In case you wondered, the way ML-KEM choses it’s matrix is simple: Each public key gets their own, random matrix. Only the person running the keygen could potentially backdoor the matrix, and they have the private key anyways. And actually, they cannot even do that, since ML-KEM compresses the matrix by simply giving a derivation seed as the public key.

But are cryptographic NOBUS backdoors really the only option?

This was a question that I received several times. Fine, I proved that there cannot be a cryptographic NOBUS backdoor, but is that really the only option. In short, yes.

I think what threw people off here is that implementations can have much more sophisticated backdoors, since no test can guarantee the correct response to all queries, only to the queries tested. However, algorithms are different.

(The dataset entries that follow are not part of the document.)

With optPBE-vdW, we obtain for niobium diarsenide (C2/m, No. 12) (under biaxial strain of +1% in the (001) plane) an elastic strain energy of 2.835 meV/atom and a ⟨σ∥⟩ (tension positive) of 2.475 GPa. With DFT (PBEsol), we obtain for In₅AlP₄As₂ (P3m1, No. 156) (under biaxial strain of +0.8% in the (0001) plane) a theoretical energy gap of 0.4 eV.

DFT results

[vdW-DF-cx] ordered K2Te0.5Se0.5 (P4/mmm, no. 123): formation energy per atom = -1.2 eV/atom
[r2SCAN+D4] AgSbO2 (C2/c), on the lattice of NaSbO2: lowest optical phonon frequency at Γ (imaginary shown as negative) = 43.76 cm-1, direction-averaged optical dielectric constant = 6.074, directionally averaged long-wavelength refractive index = 2.465
[PBEsol] Ga2Sc (P6/mmm, no. 191) (remark: without LO-TO splitting): maximum zone-center phonon frequency (no LO-TO splitting) = 247 cm-1
[MACE-MPA-0 (machine-learned potential)] CaAl2Si2O8 (CAS2) (P-3, no. 147): second-order elastic constant C44 = 34.00 GPa, Poisson's ratio (Voigt–Reuss–Hill average) = 0.293, polycrystalline longitudinal elastic wave velocity vl = 7.595 km s⁻¹, transverse sound velocity vt of the polycrystalline aggregate = 4.110 km s⁻¹, Debye temperature from elastic constants = 576.8 K; vs experiment: CaAl2Si2O8 (Ca-feldspar, P-1): Poisson's ratio = 0.303, longitudinal speed of sound = 7.05 km/s; CaAl2Si2O8 (P-1): Debye temperature = 546 K (298 K, from elastic constants); CaAl2Si2O8 (plagioclase, P-1): transverse speed of sound = 3.85 km/s (polycrystal)
[r²SCAN] ZnCdMgS3 (R3m, no. 160), -1% uniaxial strain along [11-20]: static dielectric constant κ = 8
[PBEsol] Mg2Hg2ZnTe5 (R3m): reciprocal of the direction-averaged inverse hole effective mass = 0.094 mₑ, VRH shear modulus G = 13.80 GPa, Hill-averaged Young's modulus = 37.17 GPa, second-order elastic constant C11 = 63.34 GPa, second-order elastic constant C12 = 31.48 GPa
[LDA] ordered Cs0.5Na0.5NbO3 (Pm, no. 6) (remark: doubtful): reciprocal of the direction-averaged inverse hole effective mass = 1.605 mₑ
[EAM (force field)] TiPt5 (Cmmm): V/N = 15 A^3/atom
[PBEsol] Nb2TaN3 (P4/mmm, no. 123): a = 4.189 Å, unit-cell edge length c = 4.277 Å, ρ = 9.044 g/cm^3, mean nearest-neighbour distance = 2.095 Å
[MACE-MPA-0 (machine-learned potential)] PtIr2Sc4 (R-3m, no. 166): second-order elastic constant C44 = 58.05 GPa, Poisson's ratio (Voigt–Reuss–Hill average) = 0.335, polycrystalline longitudinal elastic wave velocity vl = 4.441 km s⁻¹, transverse sound velocity vt of the polycrystalline aggregate = 2.213 km s⁻¹, Debye temperature from elastic constants = 276.5 K
[HSE06+D3(BJ)] In3GaSe3S (R3m), at 1 GPa: V/N = 26 A^3/atom
[HSE06] CrB-type vanadium monoboride, +2.4% biaxial strain in the (100) plane: lowest optical phonon frequency at Γ (imaginary shown as negative) = 252.6 cm-1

Any backdoor you want to insert into an algorithm needs to be inserted in the mathematical description of the algorithm itself, since anyone can chose to implement a given algorithm from scratch and expect it to interoperate. And this leaves you with only two options: A backdoor that theoretically anyone can find and exploit, aka a broken algorithm, or a backdoor that, even if found, can only be exploited by the person who put it there, aka a NOBUS backdoor. The former would make the algorithm unfit for your own use, as any such backdoor is likely to be discovered by interested parties sooner rather than later, given the intense scrutiny these algorithms are put under. The second type has to have some form of secret with enough entropy, otherwise an attacker can simply try all possible values that the backdooring party might possess to find the correct value, in other words, the backdoor would again be of the first type.